11 Solving problems with advanced trees
In this chapter
- Avoiding stack overflow with self-balancing trees
- Implementing the red-black tree
- Implementing maps
- Implementing priority queues
In the previous chapter, you learned about the binary tree structure and basic tree operations. But you saw that to fully benefit from trees, you must either have specific use cases, such as handling randomly ordered data, or a limited data set in order to avoid any risk of stack overflows. Making trees stack-safe is much more difficult than it was for lists because each computing step involves two recursive calls. That makes it impossible to create tail-recursive versions. In this chapter, you’ll learn about two specific trees:
- The red-black tree is a self-balancing, general-purpose tree with high performance. It’s suitable for general use and data sets of any size.

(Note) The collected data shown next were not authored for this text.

ML estimates for real and hypothetical materials:

NpOCl2 (Immm, No. 71) / ML-r2SCAN+rVV10 (remark: without LO-TO splitting) / highest Γ-point phonon frequency 503 cm⁻¹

Machine-learning estimates (not simulated directly)

Compound & Symmetry & Case & Theory & Remark & Result \\
\hline
ZnTe/Hg0.25Cd0.75Te on MgTe(110) & - & - & ML-HSE06 with spin–orbit coupling & this method failed a lab check & electron barrier from the first layer into the second -0.5 eV \\
BaMgSi4O10 & P4/ncc & - & ML-DFT-r2SCAN & - & formation energy -3.1 eV/atom \\
SrZnSn3 & I4mm & - & ML-DFT-r2SCAN & - & plasma energy in r2SCAN 6.0 eV \\
NdZn(111) deposited on Ni(111) & - & - & ML-r2SCAN+rVV10 & this method failed a lab check & work of separation 3.2 J/m² \\
Ba8As3PBr4 & I-4 & - & ML-r2SCAN+rVV10 & - & electron effective mass 0.5 m_e \\
Al6GeTeS6 & P-1 & - & ML-DFT-HSE06 & - & electronic permittivity 5.4 \\
Ti30N31 & P3m1 & - & ML-DFT-r2SCAN & - & formation energy -1.9 eV/atom \\
C14H10Br2AgN4 & P21/c & - & ML-r2SCAN+rVV10 & - & formation energy 0.0 eV/atom \\
KAsO2 & P4/mmm & - & ML-DFT-r2SCAN & - & hole mass 1.3 m_e \\
C10H16Cl2N4O8 & P-1 & - & ML-DFT-r2SCAN & - & bulk modulus 16 GPa \\
Cu(OH)Br & P-1 & - & ML-r2SCAN+rVV10 & - & electron effective mass 6 m_e \\
HfNiCu4 & F-43m & neutral Cu vacancy defect, μ_Cu at the Cu-rich limit & ML-DFT-r2SCAN & - & formation energy 1.2 eV \\
Cs2MgSn2S6 & C2/m & - & ML-r2SCAN+rVV10 & - & formation energy -1.1 eV/atom \\
Sr2HfTiN4 & P4mm & - & ML-DFT-r2SCAN & - & bulk modulus 125 GPa \\
LaScAlN3 & P63/mmc & - & ML-DFT-r2SCAN & - & hole mass 0.8 m_e \\
Al2Ni9BO18 & Imm2 & - & ML-r2SCAN+U+rVV10 & - & formation energy -1.5 eV/atom \\
RbSnClF2 & P21 & - & ML-DFT-HSE06 & - & estimated band gap 4.6 eV \\
CaB4O6F2 & P-1 & - & ML-DFT-HSE06 & - & electronic permittivity 2.2 \\
KNaLa2W4O16 & C2/m & - & ML-DFT-HSE06 & - & estimated band gap 5.3 eV \\
Mo(100) on a Ge4As2Te7(0001) substrate & - & - & ML-r2SCAN+rVV10 with HSE06 band edges & this method failed a lab check & electron barrier 0.1 eV \\
Sc2OsFeSnSb & R3m & - & ML-r2SCAN+rVV10 & - & shear modulus 60 GPa \\
CaAlClO6 (0001) & P312 & - & ML-DFT-r2SCAN & - & surface energy 1.0 J/m2 \\
YAg2Al2 & P4/nmm & - & ML-DFT-r2SCAN & - & formation energy -0.3 eV/atom \\
orthorhombic KH2AsO4 & - & - & ML-DFT-r2SCAN & - & shear modulus 15 GPa \\
interface of BaHf0.75Ge0.25O3 with SrZr0.5Hf0.5O3, coherently strained to (001)-oriented SrZr0.5Hf0.5O3 & - & - & an ML model of a dielectric-dependent hybrid with spin–orbit coupling & this method failed a lab check & hole barrier from the first layer into the second 0.2 eV \\
Hf0.47Se0.27S0.26 glass & - & - & ML-r2SCAN+rVV10 & a learned potential made the glass & Young's modulus 89 GPa \\
Ca3ScNi8 & R3m & - & ML-DFT-r2SCAN & - & shear modulus 47 GPa \\
LiScMo2O8 & I-4 & - & ML-DFT-HSE06 & - & estimated band gap 4.2 eV \\
Sc3Si6N11 & P4bm & - & ML-r2SCAN+rVV10 & - & formation energy -1.5 eV/atom \\
Sr6CaHf(ScS3)6 & C2 & - & ML-DFT-r2SCAN & - & mean linear thermal expansion at 300 K 13 ppm/K \\
Pd5CuZn4 & P4/mmm & - & ML-DFT-r2SCAN & - & formation energy -0.5 eV/atom \\
Cmcm YGe3(001) on P-3m1 CaMg2Sb2(0001) & - & - & ML-r2SCAN+rVV10 & this method failed a lab check & work of separation 0.9 J/m² \\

- The leftist heap is a specific tree suitable for implementing priority queues.
You’ll also learn how to implement maps using trees storing key/values tuples. And you’ll see how to create priority queues for noncomparable elements.
11.1 Better performance and stack safety with self-balancing trees
The Day-Stout-Warren balancing algorithm that you used in the previous chapter isn’t ideally suited for balancing immutable trees because it’s designed for in-place modifications. In order to write safer programs, in-place modifications must be avoided as often as possible.